Kinematics Question 381
Question: A truck has to carry a load in the shortest time from one station to another station situated at a distance L from the first. It can start up or slowdown at the same acceleration or deceleration what maximum velocity must the truck attain to satisfy this condition?
Options:
A) $ \sqrt{La} $
B) $ \sqrt{2La} $
C) $ \sqrt{3La} $
D) $ \sqrt{5La} $
Show Answer
Answer:
Correct Answer: A
Solution:
Let v be the maximum velocity attained and t the total time of journey. t’ it’s the duration of acceleration and retardation.
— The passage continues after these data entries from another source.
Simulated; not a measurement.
{"formula": "Sr2ZnRuO6", "space_group": "P2_1/c", "property": "Bader charges", "method": {"name": "r²SCAN, with Bader's analysis of the density", "program": "our DFT code", "known_error": "In our tests on over 100 crystals, our DFT code's and VASP's mean charges of an element differed by 0.01 e in the median, and by about 0.3 e at most, in perchlorates, where our DFT code's match a calculation with all the electrons."}, "notes": ["A Bader charge is not an oxidation state: in a salt it's usually smaller, and in an alloy it also counts how the atoms share the space.", "Our own script averages the atoms' charges, and gives any maximum of the density on a bond between two like atoms of a non-metal or metalloid to those atoms.", "Electrons between the atoms, as in an electride, count as an atom's unless the density has a maximum there.", "The remaining notes are on the crystal's structure and ground state.", "Without a U, r²SCAN can turn an insulating oxide or halide with moments into a metal.", "r²SCAN can give a metal moments that are too large, or that the real one lacks, and can choose the wrong order."], "caution": "The crystal's structure or ground state is in some doubt; see the notes after the results.", "structure": {"cell": {"a": 5.594, "b": 5.559, "c": 9.647, "beta": 125.36}, "sites": [["Sr", "4e", 0.2519, 0.0161, 0.7496], ["Zn", "2a", 0, 0, 0], ["Ru", "2d", 0.5, 0, 0.5], ["O", "4e", 0.2103, 0.004, 0.2592], ["O", "4e", 0.2643, 0.72, 0.0257], ["O", "4e", 0.3073, 0.2369, 0.0252]], "relaxed_in": "r²SCAN", "starting_structure": "a calculated one from the Open Quantum Materials Database"}, "values": {"mean_charges_e": {"Sr": 1.64, "Zn": 1.42, "Ru": 2.22, "O": -1.15}, "mean_basin_volumes_Å3": {"Sr": 15.6, "Zn": 8.1, "Ru": 9.1, "O": 12.3}}, "ground_state": {"method": "r²SCAN", "program": "our DFT code", "energy_above_hull_meV_per_atom": 10, "magnetic_order": "ferromagnetic"}, "notes_on_the_results": {"notes": ["The remaining notes are on the crystal's structure and ground state.", "The ground state leaves out spin–orbit coupling, which is strong on Ru, and can change or remove the moments, and with them the order and any gap."]}, "run_times": {"this_property": ["Our DFT code, r²SCAN single point with Bader charges (20 atoms, 480 k-points, spin-polarised): 84 s on 16 vCPUs (AMD EPYC)."]}}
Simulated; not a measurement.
{"formula": "Ni6InP", "space_group": "R-3m", "property": "magnetic moments under pressure", "method": {"name": "r²SCAN, from cells of slightly less and more volume with the shape and atoms relaxed, at 0 K", "program": "dft", "known_error": "In our tests of r²SCAN on three strongly magnetic metals, the net moment's fall with pressure was within 12% of the measured one in two of them, but three times too small in YFe₂, and in 29 crystals whose d ln m/d ln V was 1 or more, another meta-GGA found no magnetic order in half, and typically differed by a factor of two in the rest."}, "caution": "The crystal's structure or ground state is in some doubt; see the notes after the results.", "values": {"log_moment_slope_with_log_volume": 11.3, "hydrostatic_bulk_modulus_GPa": 179}, "structure": {"cell": {"a": 4.007, "c": 20.027}, "sites": [["Ni", "6c", 0, 0, 0.136], ["Ni", "6c", 0, 0, 0.2593], ["Ni", "6c", 0, 0, 0.3946], ["In", "3a", 0, 0, 0], ["P", "3b", 0, 0, 0.5]], "relaxed_in": "r²SCAN", "starting_structure": "a calculated one from the Alexandria database"}, "ground_state": {"method": "r²SCAN", "program": "dft", "energy_above_hull_meV_per_atom": 114, "magnetic_order": "antiferromagnetic", "kind_of_order_is_decided_in_this_method": false}, "notes_on_the_results": {"notes": ["With 2% less and more volume (steps of 0.02 in ln V), and the shape and atoms relaxed, in the same magnetic order, the pressure changes by +3.76 and −3.41 GPa, which is a bulk modulus of 179 GPa. Each 1% of volume changes a by 0.27% and c by 0.46%.", "The integral of the spin density's size, which is 0.15 μB per atom, changes by −25.80% when squeezed and by +19.33% when stretched, so d ln m/d ln V is 11.28.", "The remaining notes are on the crystal's structure and ground state.", "The magnetic order is undecided, since the lowest states are too close to rank with confidence. DFT often gives a metal weak moments that the real one lacks, so this one's may not be real."]}, "run_times": {"this_property": ["r²SCAN relaxation in a fixed cell, 5 runs (8 atoms, 864 k-points, spin-polarised): from 14 s (1 step) to 64 s (4 steps) on 16 vCPUs (Intel Xeon), summing to 2.8 min."]}}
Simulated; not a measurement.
{"formula": "La3Fe13B2", "space_group": "P6/mmm", "property": "electric field gradients and quadrupole couplings", "method": {"name": "r²SCAN", "program": "dft", "known_error": "In our tests on 74 crystals, none a known magnet or with a U, 83 quadrupole couplings lay typically 10% from the measured ones, but small ones can be far off, and in four salts with nearly degenerate d orbitals Fe's Mössbauer splittings were mostly 1.6 to 3 times too large."}, "notes": ["The gradients are for atoms at rest. Vzz is the tensor's principal value of largest size. A coupling is the size of eQVzz/h, for the isotope's tabulated quadrupole moment Q (Stone, IAEA, INDC(NDS)-0833, 2021). A site's number counts its element's sites in the structure's order.", "The gradients are those of the magnetic state, whose order, uneven filling of the orbitals or slight distortion can give a site a gradient or an asymmetry that the structure's symmetry forbids. Where it makes a site's atoms differ, the largest is given. An NQR line leaves out the hyperfine field of that order, which would split it.", "The remaining notes are on the crystal's structure and ground state.", "r²SCAN puts the magnetic metals Cr, Fe and Co too low in energy beside many of their compounds, so one that has been made can seem unstable, most of all where that element is among its competing phases.", "r²SCAN can give a metal moments that are too large, or that the real one lacks, and can choose the wrong order."], "caution": "Some of these results are doubtful; see the notes after them.", "values": {"sites": {"La1": {"Vzz_1e21_V_per_m2": 20.3, "asymmetry": 0.0, "isotope": "139La", "quadrupole_coupling_size_MHz": 101, "highest_NQR_line_MHz": 21.7}, "La2": {"Vzz_1e21_V_per_m2": 5.28, "asymmetry": 0.0, "isotope": "139La", "quadrupole_coupling_size_MHz": 26.3, "highest_NQR_line_MHz": 5.64}, "Fe1": {"Vzz_1e21_V_per_m2": 6.37, "asymmetry": 0.86}, "Fe2": {"Vzz_1e21_V_per_m2": -9.57, "asymmetry": 0.0}, "Fe3": {"Vzz_1e21_V_per_m2": 7.28, "asymmetry": 0.84}, "B": {"Vzz_1e21_V_per_m2": -0.43, "asymmetry": 0.0, "Vzz_axis": "along c", "isotope": "11B", "quadrupole_coupling_size_MHz": 0.425, "highest_NQR_line_MHz": 0.212}}}, "structure": {"cell": {"a": 5.209, "c": 11.163}, "sites": [["La", "1a", 0, 0, 0], ["La", "2e", 0, 0, 0.3278], ["Fe", "3g", 0.5, 0, 0.5], ["Fe", "4h", "1/3", "2/3", 0.3157], ["Fe", "6i", 0.5, 0, 0.1345], ["B", "2c", "1/3", "2/3", 0]], "relaxed_in": "r²SCAN", "starting_structure": "a guess, made by putting other elements into another crystal's structure, and relaxing or resizing it with learned potentials"}, "ground_state": {"method": "r²SCAN", "program": "dft", "energy_above_hull_meV_per_atom": 110, "magnetic_order": "ferromagnetic"}, "notes_on_the_results": {"notes": ["By Löwdin's projections, B's p orbital along the axis of Vzz holds 1.03 electrons, and the two across it 0.93 each on average. These counts move charge from anions to cations, so they compare only between sites with like neighbours, and to about 0.03 electron. In our tests an imbalance of under 0.2 electron followed the gradient poorly.", "At La1, La2, Fe1, Fe2 and Fe3, a coarser mesh of k-points may change the gradient by up to a quarter, or by 0.04 × 10²¹ V/m² where it is small.", "Where the asymmetry is near 1, Vzz's sign and axis say little."]}, "run_times": {"this_property": ["r²SCAN single point with electric field gradients, 2 runs (18 atoms, spin-polarised): 65 s (500 k-points) and 82 s (864 k-points) on 16 vCPUs (Intel Xeon).", "r²SCAN single point (18 atoms, 600 k-points, spin-polarised): 1.7 min on 16 vCPUs (Intel Xeon).", "Together these used 66 vCPU-minutes."]}}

Then $ v=0+at. $
$ \therefore \text{L=}\frac{1}{2}at{{’}^{2}}+v( t-2t’ )\text{+}\frac{1}{2}at{{’}^{2}} $
$ \text{=a}{{( \frac{v}{a} )}^{2}}\text{+v}( t-\frac{2v}{a} ) $
$ =\frac{{{v}^{2}}}{a}\text{+vt}-\frac{2{{v}^{2}}}{a}\text{=vt}-\frac{{{v}^{2}}}{a} $
$ \text{=t=}\frac{L}{v}\text{+}\frac{v}{a}\Rightarrow \frac{dv}{dt}=0\text{ }\therefore {{v} _{\max }}=\sqrt{La} $